§ Problem description: In the records that follow, find each line with the word "between" and copy it.
━━━━━━━━━━━━━━━━━━━━
Compound  Symmetry  Case  Functional  Result
trigonal Pt7Ag2  P-31m  -  DFT-PBEsol  bulk modulus 245 GPa
rhombohedral HgZn2S3  R3m  -  DFT (r2SCAN)  heat of formation -0.71 eV per atom
(10-10) hexagonal Sr6SiSn2 surface  P-62m  7.5 Å film  DFT (r2SCAN)  work function φ 2.44 eV
orthorhombic Ti2In  Cmcm  -  DFT (r2SCAN)  theoretical bandgap energy 0.00 eV
Sc3As2Te  C2/m  -  r²SCAN+SOC  N(E) within ~0.4 eV of EF 0.358 states/eV per atom
BaSr2Zn  P4/mmm  (110) surface, 11.2 Å film  r²SCAN+SOC  N(E) within ~0.2 eV of EF 1.213 states/eV per atom
(10-10) rhombohedral Pb2Sn2S3Se surface  R-3m  4.8 Å film  DFT-PBEsol  E_vac − E_VBM 4.56 eV
(100) monoclinic ScCuSSe surface  C2/m  18.6 Å film  DFT (r2SCAN)  conduction band minimum below the vacuum level 3.96 eV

DFT results

niobium diboride (NbB2) in #65 by DFT-PBE => unit-cell parameter a 3.109 angstrom, unit-cell parameter b 5.382 angstrom, cell parameter along the c axis 3.324 angstrom, mass density 6.838 g cm⁻³, mean nearest-neighbor separation 2.011 angstrom, average distance from Nb to its 12 nearest neighbors 2.446 angstrom; vs lab value: NbB2 (hexagonal, P6/mmm): density = 6.97 g/cm³
rock-salt SnS in Fm-3m by DFT-PBE => average volume per atom 25 Å³ per atom; vs lab value: volume = 24.39 Å³/atom (diffraction)
ordered Mg0.8Zn0.2O(100) slab in #12, 17.2 Å thick layer by DFT-PBEsol => ionization potential (IP) 4.3 eV
InScO3 in R3c, (11-20) surface, 10.9 Å film by DFT (LDA) (remark: doubtful: it includes the strain energy of another functional's geometry) => surface energy γ 1.6 J/m²
NiMnSeTe in #156 by PET-OMat-S (machine-learned potential) => arithmetic mean of the Voigt and Reuss shear moduli 18.40 GPa, Hill-averaged Young's modulus 51.13 GPa, elastic constant C11 101.5 GPa, elastic constant C12 61.58 GPa, elastic constant C13 64.53 GPa, elastic constant C33 113.0 GPa
Al5InAs6 in #1, tin-on-aluminum substitution (site 4 of 5), sublattice concentration 1/10 by DFT-PBE => theoretical widest DOS gap near the Fermi level EF 0.650 eV, theoretical energy gap between occupied and unoccupied states 0.000 eV
RuCo6 in C2/m, (001) surface, 5.5 Å film by DFT-PBEsol => mean nearest-neighbor separation 2.388 angstrom, height difference between the highest and lowest nuclei in the film 4.493 angstrom, minimum nearest-neighbour distance 2.378 angstrom
In2Li2SeS3 in #5, neutral missing selenium atom, calculated in a cell of 48 atoms by rev-vdW-DF2 => theoretical widest DOS gap near the Fermi level EF 2.069 eV, theoretical energy gap between occupied and unoccupied states 2.069 eV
Formula & Space group & System & Theory & Remark & net magnetization [μB per atom] \\
\hline
AgSnMnTe3 & - & (001) film, about 9 Å thick (on the ordered crystal's own axes), with S for the outermost Te & DFT-PBEsol & - & 0.67 \\
LaNi9In2 & P4/mbm & (100) surface, 12.3 Å film & DFT-r2SCAN & - & 0.32 \\
Ir$_5$Co$_4$ (110) & #139 & 11.0 Å film & DFT-PBEsol & not the ground state & 0.49 \\
Cu3GeO4 & Pmn21 & - & HSE12 & - & 0.12 \\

Simulation summary

electron-impact cracking of TaF₂(OH) gas to TaF₂⁺ + OH + 2e⁻ | r2SCAN-D4//ωB97X-D3(BJ) (remark: not checked against measurements) | thermochemical threshold energy at 0 K: 13.39 eV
━━━━━━━━━━━━━━━━━━━━
§ Answer to the problem:
Al5InAs6 in #1, tin-on-aluminum substitution (site 4 of 5), sublattice concentration 1/10 by DFT-PBE => theoretical widest DOS gap near the Fermi level EF 0.650 eV, theoretical energy gap between occupied and unoccupied states 0.000 eV
RuCo6 in C2/m, (001) surface, 5.5 Å film by DFT-PBEsol => mean nearest-neighbor separation 2.388 angstrom, height difference between the highest and lowest nuclei in the film 4.493 angstrom, minimum nearest-neighbour distance 2.378 angstrom
In2Li2SeS3 in #5, neutral missing selenium atom, calculated in a cell of 48 atoms by rev-vdW-DF2 => theoretical widest DOS gap near the Fermi level EF 2.069 eV, theoretical energy gap between occupied and unoccupied states 2.069 eV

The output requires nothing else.